TASK TO COMPLETE: Identify and pull out each line of the entries in which "affinity" occurs.
(Beginning of AVAILABLE DATA)
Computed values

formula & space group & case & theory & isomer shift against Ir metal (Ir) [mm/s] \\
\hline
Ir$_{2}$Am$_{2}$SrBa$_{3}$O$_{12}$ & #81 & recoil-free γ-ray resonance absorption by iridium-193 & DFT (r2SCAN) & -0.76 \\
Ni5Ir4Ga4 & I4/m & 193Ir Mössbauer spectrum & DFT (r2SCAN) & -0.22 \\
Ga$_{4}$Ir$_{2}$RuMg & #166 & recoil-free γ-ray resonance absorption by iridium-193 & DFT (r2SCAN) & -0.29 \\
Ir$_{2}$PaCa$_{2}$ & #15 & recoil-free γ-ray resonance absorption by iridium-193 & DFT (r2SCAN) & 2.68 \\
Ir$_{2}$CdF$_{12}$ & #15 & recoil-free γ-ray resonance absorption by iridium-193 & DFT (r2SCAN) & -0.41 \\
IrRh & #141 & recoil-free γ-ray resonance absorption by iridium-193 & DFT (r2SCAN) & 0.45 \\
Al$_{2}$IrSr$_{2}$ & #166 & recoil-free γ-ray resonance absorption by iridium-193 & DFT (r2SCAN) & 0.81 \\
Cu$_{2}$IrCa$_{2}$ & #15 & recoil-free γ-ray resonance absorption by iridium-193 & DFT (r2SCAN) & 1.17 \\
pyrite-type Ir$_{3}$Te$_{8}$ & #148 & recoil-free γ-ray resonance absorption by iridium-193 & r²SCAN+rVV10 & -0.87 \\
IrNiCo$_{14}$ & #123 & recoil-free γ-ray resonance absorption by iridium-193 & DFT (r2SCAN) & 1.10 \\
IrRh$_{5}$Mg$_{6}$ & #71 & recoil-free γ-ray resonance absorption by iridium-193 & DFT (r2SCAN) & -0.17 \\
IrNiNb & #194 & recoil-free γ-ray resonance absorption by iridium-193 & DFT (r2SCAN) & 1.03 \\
(End of AVAILABLE DATA)
(Beginning of AVAILABLE DATA)
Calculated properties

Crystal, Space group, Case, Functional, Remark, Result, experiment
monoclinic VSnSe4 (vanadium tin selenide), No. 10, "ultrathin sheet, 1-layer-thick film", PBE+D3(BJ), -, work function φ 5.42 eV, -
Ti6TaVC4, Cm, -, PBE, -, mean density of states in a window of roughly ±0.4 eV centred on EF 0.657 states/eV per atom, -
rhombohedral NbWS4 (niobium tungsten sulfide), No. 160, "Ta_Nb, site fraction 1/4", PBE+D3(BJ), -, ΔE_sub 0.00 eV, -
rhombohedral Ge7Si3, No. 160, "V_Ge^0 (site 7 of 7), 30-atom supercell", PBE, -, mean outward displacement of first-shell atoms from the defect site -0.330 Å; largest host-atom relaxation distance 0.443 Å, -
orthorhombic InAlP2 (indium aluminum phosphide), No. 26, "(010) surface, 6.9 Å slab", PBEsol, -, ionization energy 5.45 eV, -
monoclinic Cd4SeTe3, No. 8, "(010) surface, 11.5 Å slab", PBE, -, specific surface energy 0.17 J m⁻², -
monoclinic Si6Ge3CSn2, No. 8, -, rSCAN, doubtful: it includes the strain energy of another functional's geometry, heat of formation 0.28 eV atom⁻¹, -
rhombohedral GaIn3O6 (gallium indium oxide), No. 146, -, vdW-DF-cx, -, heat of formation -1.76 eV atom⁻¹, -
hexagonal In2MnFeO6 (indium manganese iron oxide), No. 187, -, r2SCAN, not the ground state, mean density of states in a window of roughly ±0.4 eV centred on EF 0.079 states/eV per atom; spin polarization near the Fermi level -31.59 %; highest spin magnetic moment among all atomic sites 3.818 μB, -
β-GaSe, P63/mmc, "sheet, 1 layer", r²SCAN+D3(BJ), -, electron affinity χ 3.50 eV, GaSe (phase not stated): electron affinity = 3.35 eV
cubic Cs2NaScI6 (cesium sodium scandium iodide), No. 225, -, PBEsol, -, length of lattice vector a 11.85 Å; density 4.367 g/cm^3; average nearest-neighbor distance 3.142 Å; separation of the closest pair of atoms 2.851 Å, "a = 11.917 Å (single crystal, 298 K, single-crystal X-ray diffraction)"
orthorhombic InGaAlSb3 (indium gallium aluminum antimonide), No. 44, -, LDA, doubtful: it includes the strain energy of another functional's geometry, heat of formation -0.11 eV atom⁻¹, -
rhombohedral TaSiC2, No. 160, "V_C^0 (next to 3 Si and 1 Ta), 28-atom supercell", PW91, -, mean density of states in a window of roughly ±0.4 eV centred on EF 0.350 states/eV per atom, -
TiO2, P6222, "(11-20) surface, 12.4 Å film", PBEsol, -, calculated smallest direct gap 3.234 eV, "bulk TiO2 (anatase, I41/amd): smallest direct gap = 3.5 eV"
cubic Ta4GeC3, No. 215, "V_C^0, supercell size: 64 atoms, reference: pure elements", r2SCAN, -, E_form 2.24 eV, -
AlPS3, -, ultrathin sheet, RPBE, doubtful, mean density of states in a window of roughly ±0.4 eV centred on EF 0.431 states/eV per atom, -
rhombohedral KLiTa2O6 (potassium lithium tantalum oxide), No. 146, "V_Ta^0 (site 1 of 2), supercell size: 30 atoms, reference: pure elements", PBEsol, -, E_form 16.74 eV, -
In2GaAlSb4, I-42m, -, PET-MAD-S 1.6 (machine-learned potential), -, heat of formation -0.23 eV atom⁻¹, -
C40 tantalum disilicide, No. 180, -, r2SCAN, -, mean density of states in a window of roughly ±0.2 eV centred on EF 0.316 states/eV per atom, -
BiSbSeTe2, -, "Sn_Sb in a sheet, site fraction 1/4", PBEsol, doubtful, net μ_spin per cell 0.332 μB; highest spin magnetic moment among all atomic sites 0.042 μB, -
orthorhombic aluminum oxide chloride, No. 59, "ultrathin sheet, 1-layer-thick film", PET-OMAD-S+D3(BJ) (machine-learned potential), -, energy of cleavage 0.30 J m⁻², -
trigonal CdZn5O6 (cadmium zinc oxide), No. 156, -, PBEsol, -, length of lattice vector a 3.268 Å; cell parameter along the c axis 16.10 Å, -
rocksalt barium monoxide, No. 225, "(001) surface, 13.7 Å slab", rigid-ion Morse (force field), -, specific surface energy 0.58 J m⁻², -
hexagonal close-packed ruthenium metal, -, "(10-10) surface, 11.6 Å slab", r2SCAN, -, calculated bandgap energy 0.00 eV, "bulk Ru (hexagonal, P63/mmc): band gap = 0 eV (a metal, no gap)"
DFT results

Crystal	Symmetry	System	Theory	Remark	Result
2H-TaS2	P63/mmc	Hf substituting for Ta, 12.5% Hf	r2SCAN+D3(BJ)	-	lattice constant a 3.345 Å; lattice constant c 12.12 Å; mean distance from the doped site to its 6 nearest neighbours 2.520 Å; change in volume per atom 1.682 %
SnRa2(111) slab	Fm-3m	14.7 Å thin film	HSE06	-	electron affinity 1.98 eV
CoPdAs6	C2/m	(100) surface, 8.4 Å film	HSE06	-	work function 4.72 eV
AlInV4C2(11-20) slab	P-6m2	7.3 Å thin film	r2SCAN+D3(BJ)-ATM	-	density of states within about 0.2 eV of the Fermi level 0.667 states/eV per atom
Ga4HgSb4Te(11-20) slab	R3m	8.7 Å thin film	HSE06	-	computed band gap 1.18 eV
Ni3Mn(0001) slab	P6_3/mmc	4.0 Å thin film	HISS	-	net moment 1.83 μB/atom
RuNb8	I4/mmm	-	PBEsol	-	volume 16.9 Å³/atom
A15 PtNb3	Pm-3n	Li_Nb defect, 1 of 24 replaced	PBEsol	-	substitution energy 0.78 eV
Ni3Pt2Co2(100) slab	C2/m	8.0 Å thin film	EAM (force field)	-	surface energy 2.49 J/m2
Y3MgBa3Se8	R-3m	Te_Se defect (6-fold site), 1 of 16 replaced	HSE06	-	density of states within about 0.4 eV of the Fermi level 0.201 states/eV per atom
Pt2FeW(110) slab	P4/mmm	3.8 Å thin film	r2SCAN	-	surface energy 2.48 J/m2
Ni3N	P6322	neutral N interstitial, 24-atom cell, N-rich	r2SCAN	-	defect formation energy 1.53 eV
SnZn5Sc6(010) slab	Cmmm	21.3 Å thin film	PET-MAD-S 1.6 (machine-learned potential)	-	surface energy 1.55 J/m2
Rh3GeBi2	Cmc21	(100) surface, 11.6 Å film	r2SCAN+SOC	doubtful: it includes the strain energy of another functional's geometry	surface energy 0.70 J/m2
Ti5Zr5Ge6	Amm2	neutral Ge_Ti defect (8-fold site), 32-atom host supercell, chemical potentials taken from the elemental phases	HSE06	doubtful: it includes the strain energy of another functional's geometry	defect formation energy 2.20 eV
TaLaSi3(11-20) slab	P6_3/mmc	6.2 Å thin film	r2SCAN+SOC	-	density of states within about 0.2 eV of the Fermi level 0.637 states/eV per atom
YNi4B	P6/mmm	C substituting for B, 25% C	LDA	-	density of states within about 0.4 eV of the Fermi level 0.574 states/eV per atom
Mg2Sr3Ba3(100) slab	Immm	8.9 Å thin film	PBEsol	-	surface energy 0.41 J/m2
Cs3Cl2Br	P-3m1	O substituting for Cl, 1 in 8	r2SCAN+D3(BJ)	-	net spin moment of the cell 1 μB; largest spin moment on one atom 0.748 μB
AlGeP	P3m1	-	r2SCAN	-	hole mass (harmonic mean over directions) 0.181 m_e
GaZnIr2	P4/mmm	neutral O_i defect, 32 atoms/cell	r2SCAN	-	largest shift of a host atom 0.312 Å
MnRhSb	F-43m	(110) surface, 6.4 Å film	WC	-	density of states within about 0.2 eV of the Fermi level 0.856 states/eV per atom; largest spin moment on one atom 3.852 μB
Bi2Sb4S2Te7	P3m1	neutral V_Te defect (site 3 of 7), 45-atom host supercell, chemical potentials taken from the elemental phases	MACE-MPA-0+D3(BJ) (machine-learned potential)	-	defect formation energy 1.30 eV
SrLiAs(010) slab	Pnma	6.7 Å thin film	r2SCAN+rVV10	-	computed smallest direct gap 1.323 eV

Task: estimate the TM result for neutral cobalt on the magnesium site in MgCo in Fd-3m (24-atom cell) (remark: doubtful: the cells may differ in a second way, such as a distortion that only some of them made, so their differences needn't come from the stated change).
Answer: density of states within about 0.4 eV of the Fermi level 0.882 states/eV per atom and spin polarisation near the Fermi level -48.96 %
(End of AVAILABLE DATA)
(Beginning of AVAILABLE DATA)
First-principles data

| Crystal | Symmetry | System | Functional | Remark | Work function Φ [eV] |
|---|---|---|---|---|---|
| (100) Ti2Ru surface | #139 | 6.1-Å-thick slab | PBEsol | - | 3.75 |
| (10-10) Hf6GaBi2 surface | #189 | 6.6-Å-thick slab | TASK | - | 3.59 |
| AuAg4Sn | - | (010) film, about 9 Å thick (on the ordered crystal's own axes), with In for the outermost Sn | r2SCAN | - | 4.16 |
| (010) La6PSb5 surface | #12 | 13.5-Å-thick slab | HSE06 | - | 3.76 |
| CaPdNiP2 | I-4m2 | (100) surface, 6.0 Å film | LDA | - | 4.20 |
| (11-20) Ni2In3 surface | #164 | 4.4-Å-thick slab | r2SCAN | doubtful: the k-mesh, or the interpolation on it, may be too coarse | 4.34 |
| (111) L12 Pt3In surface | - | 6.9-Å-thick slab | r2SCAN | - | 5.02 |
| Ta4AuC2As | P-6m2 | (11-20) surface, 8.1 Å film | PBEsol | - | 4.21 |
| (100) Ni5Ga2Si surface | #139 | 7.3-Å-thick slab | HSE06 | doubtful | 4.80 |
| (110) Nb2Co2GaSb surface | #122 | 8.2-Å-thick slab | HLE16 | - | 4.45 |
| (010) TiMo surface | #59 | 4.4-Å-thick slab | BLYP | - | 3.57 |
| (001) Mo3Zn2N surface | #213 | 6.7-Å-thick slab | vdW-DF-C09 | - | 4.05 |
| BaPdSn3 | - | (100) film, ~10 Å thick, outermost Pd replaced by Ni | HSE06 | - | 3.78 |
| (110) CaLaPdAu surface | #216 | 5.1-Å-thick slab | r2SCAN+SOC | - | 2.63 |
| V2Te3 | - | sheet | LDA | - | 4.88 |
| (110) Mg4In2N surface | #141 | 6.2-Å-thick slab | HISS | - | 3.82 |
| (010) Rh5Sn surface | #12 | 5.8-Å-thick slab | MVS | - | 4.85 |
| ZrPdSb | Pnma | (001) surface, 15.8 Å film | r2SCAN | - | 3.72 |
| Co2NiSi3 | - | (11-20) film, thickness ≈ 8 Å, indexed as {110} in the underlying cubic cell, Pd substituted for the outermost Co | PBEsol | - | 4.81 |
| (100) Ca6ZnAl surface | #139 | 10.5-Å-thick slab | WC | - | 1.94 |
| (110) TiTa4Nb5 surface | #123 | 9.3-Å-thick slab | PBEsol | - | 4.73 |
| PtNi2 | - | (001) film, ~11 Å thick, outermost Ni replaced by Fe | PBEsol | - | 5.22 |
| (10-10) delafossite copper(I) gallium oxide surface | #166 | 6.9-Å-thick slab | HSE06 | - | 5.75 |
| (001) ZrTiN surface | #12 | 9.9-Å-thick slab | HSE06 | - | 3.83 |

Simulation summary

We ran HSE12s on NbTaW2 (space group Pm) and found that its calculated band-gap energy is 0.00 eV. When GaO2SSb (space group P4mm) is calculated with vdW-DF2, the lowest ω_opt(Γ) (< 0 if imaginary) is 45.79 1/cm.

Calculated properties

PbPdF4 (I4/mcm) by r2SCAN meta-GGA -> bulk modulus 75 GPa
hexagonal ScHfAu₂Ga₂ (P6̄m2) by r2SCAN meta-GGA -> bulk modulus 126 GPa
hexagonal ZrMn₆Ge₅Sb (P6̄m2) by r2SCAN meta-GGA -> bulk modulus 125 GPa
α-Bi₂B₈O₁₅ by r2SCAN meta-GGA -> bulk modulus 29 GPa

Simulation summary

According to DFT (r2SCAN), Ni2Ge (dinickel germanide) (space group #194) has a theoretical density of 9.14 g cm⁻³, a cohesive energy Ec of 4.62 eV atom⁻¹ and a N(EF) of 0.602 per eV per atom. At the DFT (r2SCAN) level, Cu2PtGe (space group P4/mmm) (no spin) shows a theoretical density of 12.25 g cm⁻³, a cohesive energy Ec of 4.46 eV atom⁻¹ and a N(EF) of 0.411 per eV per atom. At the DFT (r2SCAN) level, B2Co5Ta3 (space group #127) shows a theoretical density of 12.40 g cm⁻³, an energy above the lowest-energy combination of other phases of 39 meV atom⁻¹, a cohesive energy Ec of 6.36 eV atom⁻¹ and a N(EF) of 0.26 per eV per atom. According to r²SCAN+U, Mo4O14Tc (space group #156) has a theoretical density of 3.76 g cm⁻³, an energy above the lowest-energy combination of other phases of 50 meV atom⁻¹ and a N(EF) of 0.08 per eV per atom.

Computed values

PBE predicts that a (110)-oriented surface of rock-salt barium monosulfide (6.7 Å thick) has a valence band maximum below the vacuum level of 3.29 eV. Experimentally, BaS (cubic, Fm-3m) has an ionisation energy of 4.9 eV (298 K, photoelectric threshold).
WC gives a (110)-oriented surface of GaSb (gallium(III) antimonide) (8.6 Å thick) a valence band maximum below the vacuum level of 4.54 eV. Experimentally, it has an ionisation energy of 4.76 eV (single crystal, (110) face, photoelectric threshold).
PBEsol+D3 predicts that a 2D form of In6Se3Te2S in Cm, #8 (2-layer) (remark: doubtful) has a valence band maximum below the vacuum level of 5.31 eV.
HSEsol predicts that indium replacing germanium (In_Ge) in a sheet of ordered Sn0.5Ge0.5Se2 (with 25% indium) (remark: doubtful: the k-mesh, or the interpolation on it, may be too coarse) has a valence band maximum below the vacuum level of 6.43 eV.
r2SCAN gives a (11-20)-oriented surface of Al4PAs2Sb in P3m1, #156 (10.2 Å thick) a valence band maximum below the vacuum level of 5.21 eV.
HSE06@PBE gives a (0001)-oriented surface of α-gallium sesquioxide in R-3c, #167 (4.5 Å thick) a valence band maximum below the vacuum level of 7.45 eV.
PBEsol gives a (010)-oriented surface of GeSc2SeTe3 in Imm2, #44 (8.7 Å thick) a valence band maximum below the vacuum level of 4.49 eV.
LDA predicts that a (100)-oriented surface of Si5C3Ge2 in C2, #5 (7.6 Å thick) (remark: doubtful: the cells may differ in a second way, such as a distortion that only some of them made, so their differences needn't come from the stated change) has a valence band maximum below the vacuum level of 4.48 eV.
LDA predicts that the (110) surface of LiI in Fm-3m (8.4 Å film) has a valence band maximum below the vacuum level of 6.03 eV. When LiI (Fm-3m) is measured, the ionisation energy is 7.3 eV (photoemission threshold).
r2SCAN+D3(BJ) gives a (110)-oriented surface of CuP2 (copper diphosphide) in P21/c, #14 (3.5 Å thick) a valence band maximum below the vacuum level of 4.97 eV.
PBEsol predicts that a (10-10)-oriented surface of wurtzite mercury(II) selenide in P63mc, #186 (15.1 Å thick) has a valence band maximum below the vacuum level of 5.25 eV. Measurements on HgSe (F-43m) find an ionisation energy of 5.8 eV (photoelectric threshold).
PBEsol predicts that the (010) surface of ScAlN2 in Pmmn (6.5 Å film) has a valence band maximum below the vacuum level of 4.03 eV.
(End of AVAILABLE DATA)
WRITTEN REPLY:
β-GaSe, P63/mmc, "sheet, 1 layer", r²SCAN+D3(BJ), -, electron affinity χ 3.50 eV, GaSe (phase not stated): electron affinity = 3.35 eV
SnRa2(111) slab	Fm-3m	14.7 Å thin film	HSE06	-	electron affinity 1.98 eV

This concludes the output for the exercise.